Directed by John Schlesinger. 1965.

Starring Julie Christie, Dirk Bogarde, Laurence Harvey. 122 mins. Out on Blu-ray and Dvd, part of Studiocanal's Vintage Classics Collection.

Darling, you were simply marvellous – fifty years ago. That's the thing about sixties artifacts, they are either eternal marvels or became cringe-worthy after a week. Darling isn't cringe-worthy, but its relevance and vitality got mislaid at least four decades ago and its look at the decadent amorality of swinging sixties London doesn't have much to offer these days beyond nostalgia. It's all knickers but no fur coat.

Darling wasn't quite Christie's breakthrough (she had been in Schlesinger's Billy Liar two years previous) but it was her first star role; won her an Oscar for best actress and the role of Lara in Dr Zhivago. Frederic Raphael's script is a kind of female Alfie, with Christie's Diana Scott sleeping her way to success as a model/ actress trading in a dull husband for a sophisticated TV producer (Bogarde) and then moving on to a callous, bisexual advertising man (Harvey.)

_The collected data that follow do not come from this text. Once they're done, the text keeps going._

crystal, symmetry, system, theory, remark, result
BiSbTe3, #8, -, r²SCAN+D3(BJ), -, energy of formation -0.14 eV/atom
CaCuP, #194, "(11-20) slab, 4.0 Å thick layer", DFT-PBEsol, -, ionization energy 3.84 eV
WRuN, #129, "(100) slab, 5.7 Å thick layer", vdW-DF-C09, "doubtful: the cells may differ in a second way, such as a distortion that only some of them made, so their differences needn't come from the stated change", work function 4.91 eV
Ge3C, #156, "neutral vacant C site (Vac_C), supercell of 36 atoms", DFT-PBEsol, -, density of states within about 0.4 eV of the Fermi level 0.197 states/eV per atom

Computed values

Crystal	Space group	Theory	States at Fermi level with spin-orbit coupling [per eV per atom]
hexagonal Bi2Ta3S6	P6_3/mcm, #193	r2SCAN meta-GGA	0.32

Simulation summary

## pristine Ru(0001), reaction RuCp2 → C10H9Ru* + H* (by C-H scission; RuCp2 = bis(cyclopentadienyl)ruthenium) at a full inhibitor layer of pyridine (bound by pyridine → pyridine*; 2.5 per nm²), less one molecule per cell,, lateral cell area: 1.57 nm²
optB88-vdW//r2SCAN+rVV10 results
remark: not checked against measurements
reaction energy (from the separated reactants to the adsorbed products): -1.05 eV

## low-density a-InGaZnO4 (5.53 g/cm³) with interstitial F, mean over 3 sites with 1 In + 1 Zn around the defect's anion, Fermi level at the conduction band minimum, against ½F2
HSE06 results
remark: a learned potential made the glass; not checked against measurements
formation energy (charge -1): -3.80 eV

## 4-formula-unit SrTiO3 perovskite supercell with 3 Ba substituted for Sr, lowest arrangement found, (110) film at +2% biaxial strain, space group Pm
r2SCAN+rVV10 results
remark: not checked against measurements; for one orientation of the dopants
share of O in the valence band edge: 0.99
share of Ti in the conduction band edge: 0.89
share of O in the conduction band edge: 0.09

## amorphous In-Ga-Zn-O (In:Ga:Zn = 1:1:2), O atom (bonded to 2 In and 2 Zn; 4.00 Å from the defect) at an O vacancy holding one H (charge +1; as H on metal; the missing O was bonded to 2 Ga and 1 Zn; nearest metals Ga at 1.7 Å, Ga at 1.9 Å, Zn at 2.0 Å, In at 3.2 Å and Zn at 3.4 Å)
LAK on r2SCAN geometries results
remark: such values missed their lab check; a learned potential made the glass
quadrupole coupling C_Q of ¹⁷O: -1.86 MHz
First-principles data

- the Σ9 (110) twist grain boundary in fcc Rh: DFT (r2SCAN) (remark: not checked against measurements; the cut leaves faces that lie above the crystal's plain ones) interfacial work of separation 3.89 J m-2
- junction of two bcc Mo(110) electrodes separated by O at 35.6 atoms per nm², listed from the bottom up, close-packed rows parallel: DFT (PBEsol) (remark: the same calculation in r2SCAN missed its lab check; an idealized interface; the parted faces rebuild; a lower structure may exist) smallest work of separation among the possible fracture planes 0.66 J m-2
- hcp-Ru symmetric tilt GB, GB plane (10-15), tilt axis [1-210]: RPBE (remark: not checked against measurements) interfacial work of separation 3.80 J m-2
- Σ81 (778)[1-10] symmetric tilt grain boundary in bcc W: DFT (r2SCAN) (remark: not checked against measurements) interfacial work of separation 5.20 J m-2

The films opens with an enormous image Christie's face being pasted up over a poster for World Hunger Relief showing pictures of starving African faces. It's a blunt opening metaphor and the film never shies away from bellowing what might more productively be spoken. It also neglects to tell the story properly. The film shows us that she has risen from relatively humble background to become a household name but aside from the odd advertising campaign and a brief film role we never actually see how she achieves this rise. It also seems terrible angry about something but Christie's selfish behaviour isn't really enough to get quite so indignant about.

Nothing ages faster then savage condemnations of the superficiality and shallowness of your times. No matter how crass the excesses and indulgences of your time were, the following generation it will always manage to lower the bar.

These days most people would probably concede, reluctantly possibly, that the social revolutions and upheavals of the Sixties didn't really advance society that much. Darling is in theory quite prescient on that score but it plays like a lucky guess. Rather than praising its prescience you resent it sullenness – who needs a glum, kitchen sink La Dolce Vita?